Social Status Retention in the Beyond: The Phobia of Man

Gideon Imoke Emeng(1*),

(1) University of Calabar
(*) Corresponding Author



Abstract


Religions involve group practices of similar spiritual beliefs. An individual’s personal spiritual beliefs are experienced within the individual’s consciousness and may be related to others through various religious practices. Through social participation, individual beliefs may be formed and heightened. Religious beliefs may both provide explanations for unexplained phenomena and communicate the essence of human transpersonal experiences. How people live their lives on earth can be influenced by religious beliefs in life after death.

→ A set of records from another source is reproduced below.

Relaxed structures: Fm-3m TiN(100) on R-3m CuGaO2(01-12)

2 cells of TiN(100) on 1 of CuGaO2(01-12), with [011] along [2-1-10]; the film is strained by −0.2% and −1.1% in the plane and +0.4% along its normal. The learned potential PET-MAD placed the film on the substrate, for up to three pairs of terminations. DFT then relaxed up to 6 Å on each side of the interface, with the rest of the substrate held and the rest of the film rigid, and the same atoms of each slab alone.

The interface (9 Cu, 9 Ga, 12 N, 18 O and 12 Ti atoms), relaxed in r2SCAN+rVV10:
60
Lattice="2.96 0 0 0 5.9763 0 0 0 48" pbc="T T F"
O 2.959 1.851 7.414
Cu 0.001 0.082 7.984
Ga 1.479 2.864 8.001
O 0.001 4.229 8.369
O 1.481 2.615 9.918
Cu 1.483 0.838 10.419
Ga 0 3.848 10.353
O 1.481 5.037 10.892
O 0 3.352 12.291
Cu 0 1.578 12.821
Ga 1.48 4.566 12.821
O 0 5.78 13.35
O 1.48 4.085 14.748
Cu 1.48 2.311 15.277
Ga 0 5.299 15.277
O 1.48 0.537 15.806
O 0 4.818 17.204
Ga 1.48 0.056 17.733
Cu 0 3.044 17.733
O 0 1.27 18.263
O 1.48 5.551 19.66
Ga 0 0.789 20.19
Cu 1.48 3.777 20.19
O 1.48 2.003 20.719
O 0 0.308 22.117
Ga 1.48 1.522 22.646
Cu 0 4.51 22.646
O 0 2.735 23.166
O 1.48 1.046 24.579
Ga 0 2.278 25.098
Cu 1.48 5.238 25.079
O 1.48 3.457 25.603
O 0 1.815 27.087
Cu 0 0 27.299
Ga 1.48 3.05 27.591
O 0 4.25 27.891
N 1.48 2.753 29.735
N 1.48 5.788 29.907
Ti 2.96 1.248 30.017
Ti 2.96 4.337 29.96
N 2.959 1.295 32.003
Ti 1.48 2.798 32.015
N 2.959 4.278 32.014
Ti 1.479 5.761 32.042
Ti 0 1.294 34.092
N 1.48 2.786 34.137
Ti 2.96 4.275 34.094
N 1.48 5.774 34.156
N 0.001 1.291 36.232
N 0.001 4.279 36.232
Ti 1.479 2.786 36.262
Ti 1.479 5.774 36.262
Ti 2.959 1.29 38.346
Ti 2.959 4.278 38.346
N 1.481 2.784 38.366
N 1.481 5.772 38.366
Ti 1.482 2.784 40.353
Ti 1.482 5.772 40.353
N 0.003 1.292 40.543
N 0.003 4.28 40.543

The strained slab of Fm-3m TiN(100) alone (12 N and 12 Ti atoms), relaxed in r2SCAN+rVV10:
24
Lattice="2.96 0 0 0 5.9763 0 0 0 24" pbc="T T F"
N 1.48 2.78 6.659
N 1.48 5.769 6.658
Ti 0 1.286 6.836
Ti 0 4.274 6.836
N 0 1.286 8.815
N 0 4.275 8.814
Ti 1.48 2.78 8.852
Ti 1.481 5.769 8.852
Ti 0.001 1.287 10.905
Ti 0.001 4.275 10.905
N 1.481 2.781 10.969
N 1.481 5.769 10.969
N 0.002 1.286 13.047
N 0.002 4.274 13.047
Ti 1.48 2.781 13.077
Ti 1.48 5.769 13.077
Ti 0 1.285 15.161
N 1.482 2.78 15.182
Ti 0 4.274 15.161
N 1.482 5.768 15.182
Ti 1.482 2.779 17.169
Ti 1.482 5.767 17.169
N 0.003 1.287 17.358
N 0.003 4.275 17.358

This paper argues that human beings have the inborn drive for statuses. All religions of the world placed serious priority on them, so much: in the ranking of adherents and in the hereafter. Other social institutions see the necessity in statuses placements to enhance productivity, efficiency, proficiency, and profitability. Man in his imagination and realization of this, concludes that the right place to acquire the status is here on earth as the springboard to that of the beyond. He gets it first and this will be maintained in the beyond. By the beyond here we mean abodes after the earthly life. Christianity calls them paradise and hell, likewise Islam and Buddhism describe it as Nirvana. African Traditional Religion mentioned it as the home of the ancestors and the dead. Hinduism has its own as the several reincarnations where the individual soul strives to unite with the supreme Reality also called Brahman. This paper investigates Social Status in the Beyond.